Heading southeast, Pausanias then mentions a headland called Onugnathus (Jaw of an Ass). Later, this headland became separated from the mainland by a narrow channel, and now forms the island of Elafonisos.

He then goes on to refer to the city of Boeae at the head of the gulf of the same name, populated by inhabitants fleeing from the cities of Etis, Aphrodisias and Side who, when they landed on the coast, followed a hare, a symbol of the goddess Artemis. They built their new city on the site where the hare disappeared into a myrtle bush. Unfortunately no trace remains of ancient Boeae, where the town of Neapoli now stands.

The island of Kythera was also referred to by Pausanias. The ruins of its ancient port of Scandeia are still to be seen at Palaiopolis.

During his travels on Cape Maleas, Pausanias found two temples, the Nymphaeum, dedicated to Poseidon, and Epidelium, dedicated to Apollo. The latter was named after the wooden image of the god standing there which originally came from the island of Delos. It had been thrown into the sea by barbarians led by Mithridates after they had sacked the island. The image then washed up on the eastern shore of Cape Maleas. The Epidelium is believed to have been sited at Aghios Fokas, where ruins are visible close to the coastline.

Leaving Boeae, Pausanias continued north into Epidaurus Limera, traces of which are still evident around Old Monemvasia on the coast near the village of Aghios Ioannis. Experts believe a small lake south of Epidaurus Limera to be the Ino referred to by Pausanias.

The promontory known in antiquity as Minoa has been identified as that now occupied by Monemvasia. According to Pausanias, the coastline here was strewn with pebbles of more beautiful shapes and colours than any other. Wandering through the medieval fortress of Monemvasia, today’s traveller cannot but be aware of the region’s long centuries of history.

Pausanias’ travels next took him to what he described as the “most ruinous” town of Zarax, another member of the League of Free Laconians. Today’s visitors approaching the village of Gerakas from the sea will realise on entering the narrow fjord that this is the place he was referring to.
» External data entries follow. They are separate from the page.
| Compound | Symmetry | System | Method | Remark | Result |
|---|---|---|---|---|---|
| trigonal Cr$_{2}$TiCN$_{2}$(01$\bar{1}$2) surface | #164 | - | ML-r2SCAN meta-GGA | - | work function Φ 3.82 eV |
| NbSeCl | R3m | - | ML-r2SCAN+rVV10 | - | ΔE$_{f}$ -1.33 eV atom⁻¹ |
| trigonal Sr$_{2}$Nb$_{2}$Ga$_{6}$SnGe | #156 | - | ML-r2SCAN meta-GGA | - | ΔE$_{f}$ -0.40 eV atom⁻¹ |
| tetragonal Pd$_{3}$Au$_{2}$Sb(203) surface | #123 | - | ML-RPBE | - | *OH adsorption energy ΔE from RPBE 0.86 eV |
| ZnMg3Se4 | P3m1 | - | ML-r2SCAN meta-GGA | - | clamped-ion permittivity ε$_{∞}$ computed with the r2SCAN functional 4.70 |
| Ga2BiAl | I-42d | - | ML-r2SCAN+rVV10 | - | modulus of rigidity 26.4 GPa |
| As2 Na1 S6 Sb1 | Cc | - | ML-r2SCAN+rVV10 | - | bulk modulus 19.8 GPa |
| trigonal La$_{2}$Y$_{2}$Te$_{3}$Se$_{3}$(11$\bar{2}$0) surface | #150 | from the bulk band edges | ML-HSE06 hybrid DFT | - | ionization potential 5.33 eV |
| a-Y$_{2}$O$_{3}$-HfO$_{2}$-TiO$_{2}$ (35.1 mol% Y$_{2}$O$_{3}$ and 28.4 mol% TiO$_{2}$, balance HfO$_{2}$) | - | - | ML-r2SCAN meta-GGA | a learned potential made the glass | static relative permittivity 20.7 |
| hexagonal Zr$_{3}$Co$_{2}$Zn$_{3}$ | #189 | - | ML-r2SCAN meta-GGA | - | bulk modulus 117 GPa |
| tetragonal scandium phosphate (ScPO$_{4}$) | #141 | V$_{\mathrm{O}}$ | ML-DD-RSH-CAM | further charges may be stable | (+/0) level relative to the valence band maximum 3.98 eV |
| rhombohedral Rh$_{4}$Sn$_{3}$As | #146 | neutral V$_{\mathrm{Sn}}$, Sn-rich growth conditions | ML-r2SCAN meta-GGA | - | E$_{form}$ 1.60 eV |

Above the settlement to the left is a view that Pausanias must have seen nearly 2,000 years ago. The precise position of ancient Zarax is evident from the remains of the impressive walls still standing.

Following the coast, our 2nd century BC traveller from Asia Minor next came upon the ruins of ancient Cyphanta, some of which are still visible in beautiful Kyparissi, at Kastraki, between the settlements of Paralia and Vrysi, a short walk from the latter. Just before the settlement are caves at the foot of a cliff, the site of the Asclepium also referred to by Pausanias. Embrasures in the rock were probably used to place objects or votive offerings. From here, Pausanisas continued northwards to where the town of Leonidio now stands.

His references to sites in today’s municipality of Monemvasia bear witness to the area’s long history, inviting today’s travellers to follow in his footsteps through this unique region of Greece.